Published 13 January 2021

There’s no doubt the Earth’s temperatures are going up. The power plants that keep air conditioners pushing out cold air could soon be in a vicious cycle in a warming world–not able to keep up with growing demands on hotter days and driving up greenhouse gas emissions to dangerous levels.

There’s no doubt the Earth’s temperatures are going up. According to a December report by the World Meteorological Organization, 2020 is on track to be one of the three hottest years on record, already within the warmest decade to date. During the year’s hottest months, many people rely on electricity-generated cooling systems to remain comfortable. But the power plants that keep air conditioners pushing out cold air could soon be in a vicious cycle in a warming world–not able to keep up with growing demands on hotter days and driving up greenhouse gas emissions to dangerous levels.

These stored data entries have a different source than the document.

- IrPtP4 (space group P21/c), temperature: 300: DFT-r2SCAN phonon thermal conductivity along the c axis at 300 K from r2SCAN Boltzmann transport calculations 44.04 W/(m K)
- BeSiO$_3$ (space group R$\bar{3}$c), temperature: 300: DFT-r2SCAN phonon thermal conductivity along the c axis at 300 K from r2SCAN Boltzmann transport calculations 19.97 W/(m K)
- AgAl3Sb2Te2 (space group Pmc21), temperature: 300: r²SCAN+rVV10 phonon thermal conductivity along the c axis at 300 K from r2SCAN Boltzmann transport calculations 2.70 W/(m K)
- LiHfZrIr$_2$CuSn$_2$ (space group R3m), temperature: 300: r²SCAN+rVV10 phonon thermal conductivity along the c axis at 300 K from r2SCAN Boltzmann transport calculations 1.14 W/(m K)
- LiBe$_2$AlS$_4$ (lithium beryllium aluminum sulfide) (space group I$\bar{4}$), temperature: 300: DFT-r2SCAN phonon thermal conductivity along the c axis at 300 K from r2SCAN Boltzmann transport calculations 35.22 W/(m K)
- Mo$_2$Se$_3$S (space group P$\bar{6}$m2), temperature: 300: r²SCAN+rVV10 phonon thermal conductivity along the c axis at 300 K from r2SCAN Boltzmann transport calculations 1.29 W/(m K)
- CaSiTeO6 (space group P312), temperature: 300: DFT-r2SCAN phonon thermal conductivity along the c axis at 300 K from r2SCAN Boltzmann transport calculations 6.01 W/(m K)
- MgSi$_2$C$_2$ (space group R$\bar{3}$m), temperature: 300: DFT-r2SCAN phonon thermal conductivity along the c axis at 300 K from r2SCAN Boltzmann transport calculations 35.67 W/(m K)
- MoB$_3$As$_5$ (space group P3m1), temperature: 300: DFT-r2SCAN phonon thermal conductivity along the c axis at 300 K from r2SCAN Boltzmann transport calculations 41.35 W/(m K)
- Rh2O3 (space group Pbcn), temperature: 300, grain: 20: DFT-r2SCAN phonon thermal conductivity along the c axis at 300 K from r2SCAN Boltzmann transport calculations 49.62 W/(m K)
- Lu$_2$Ti$_2$O$_7$ (lutetium titanate) (space group C2/m), temperature: 300: DFT-r2SCAN phonon thermal conductivity along the c axis at 300 K from r2SCAN Boltzmann transport calculations 5.79 W/(m K)
- B3 magnesium selenide, temperature: 300: r²SCAN+rVV10 phonon thermal conductivity along the c axis at 300 K from r2SCAN Boltzmann transport calculations 25.37 W/(m K)
- In$_3$O$_3$N (space group R$\bar{3}$m), temperature: 300: DFT-r2SCAN phonon thermal conductivity along the c axis at 300 K from r2SCAN Boltzmann transport calculations 20.56 W/(m K)
- AgZn2InTe4 (space group I-42m), temperature: 300: r²SCAN+rVV10 phonon thermal conductivity along the c axis at 300 K from r2SCAN Boltzmann transport calculations 3.29 W/(m K)
- ZnGa2GeN4 (space group I-42m), temperature: 300, grain: 20: DFT-r2SCAN phonon thermal conductivity along the c axis at 300 K from r2SCAN Boltzmann transport calculations 91.72 W/(m K)
- GeSiTe$_3$ (space group C2), temperature: 300: r²SCAN+rVV10 phonon thermal conductivity along the c axis at 300 K from r2SCAN Boltzmann transport calculations 0.53 W/(m K)
- AuSbTe (space group C2/c), temperature: 300: r²SCAN+rVV10 phonon thermal conductivity along the c axis at 300 K from r2SCAN Boltzmann transport calculations 2.93 W/(m K)
- wurtzite beryllium selenide, temperature: 300: DFT-r2SCAN phonon thermal conductivity along the c axis at 300 K from r2SCAN Boltzmann transport calculations 80.42 W/(m K)
- BeGa$_2$O$_4$ (beryllium gallium oxide) (space group R$\bar{3}$), temperature: 300: DFT-r2SCAN phonon thermal conductivity along the c axis at 300 K from r2SCAN Boltzmann transport calculations 19.38 W/(m K), r2SCAN lattice thermal conductivity to linear CTE ratio κ$_L$/α at 300 K 9.65 MW/m
- wurtzite zinc sulfide, temperature: 300: DFT-r2SCAN phonon thermal conductivity along the c axis at 300 K from r2SCAN Boltzmann transport calculations 37.37 W/(m K) [expt.: ZnS (phase not stated): thermal conductivity = 27 W/(m K) (polycrystal, CVD, multispectral grade)]
- AlWO$_4$ (aluminum tungsten oxide) (space group C2/m), temperature: 300: DFT-r2SCAN phonon thermal conductivity along the c axis at 300 K from r2SCAN Boltzmann transport calculations 27.78 W/(m K)
- BePt$_2$S$_3$ (beryllium platinum sulfide) (space group I$\bar{4}$m2), temperature: 300: DFT-r2SCAN phonon thermal conductivity along the c axis at 300 K from r2SCAN Boltzmann transport calculations 25.03 W/(m K)
- GaSi$_2$PO$_2$N$_4$ (space group P1), temperature: 300: DFT-r2SCAN phonon thermal conductivity along the c axis at 300 K from r2SCAN Boltzmann transport calculations 49.70 W/(m K)
- Cs$_3$AsTe$_3$ (space group C2/c), temperature: 300: r²SCAN+rVV10 phonon thermal conductivity along the c axis at 300 K from r2SCAN Boltzmann transport calculations 0.30 W/(m K)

Ethan Coffel, assistant professor of geography and the environment in the Maxwell School, explores this power and climate struggle in the research paper, “Thermal power generation is disadvantaged in a thermal world.” The work published this month in the scientific journal Environmental Research Letters. Professor Coffel answered five questions by Syracuse University News’s Daryl Lovell about the new findings and how warming temperatures will impact every part of our power infrastructure.

Daryl Lovell: Can you describe your research?
Ethan Coffel:
 We show that the thermal power plants that currently generate most of our electricity are already having to reduce their electricity output on hot days due to cooling limitations. On the hottest days, power plant capacity can be reduced by more than 10 percent because the air and water that are used to cool the plants is too warm. This lost generation capacity is a problem because these hot days are when electricity is most needed to run air conditioners.

As global warming makes heat waves more frequent, intense and long, the negative effects of heat on power plants will become more pronounced. With 2 degrees Celsius of global warming–the upper target agreed to in the 2015 Paris Accord–power plant outages on hot days could nearly double from today’s level.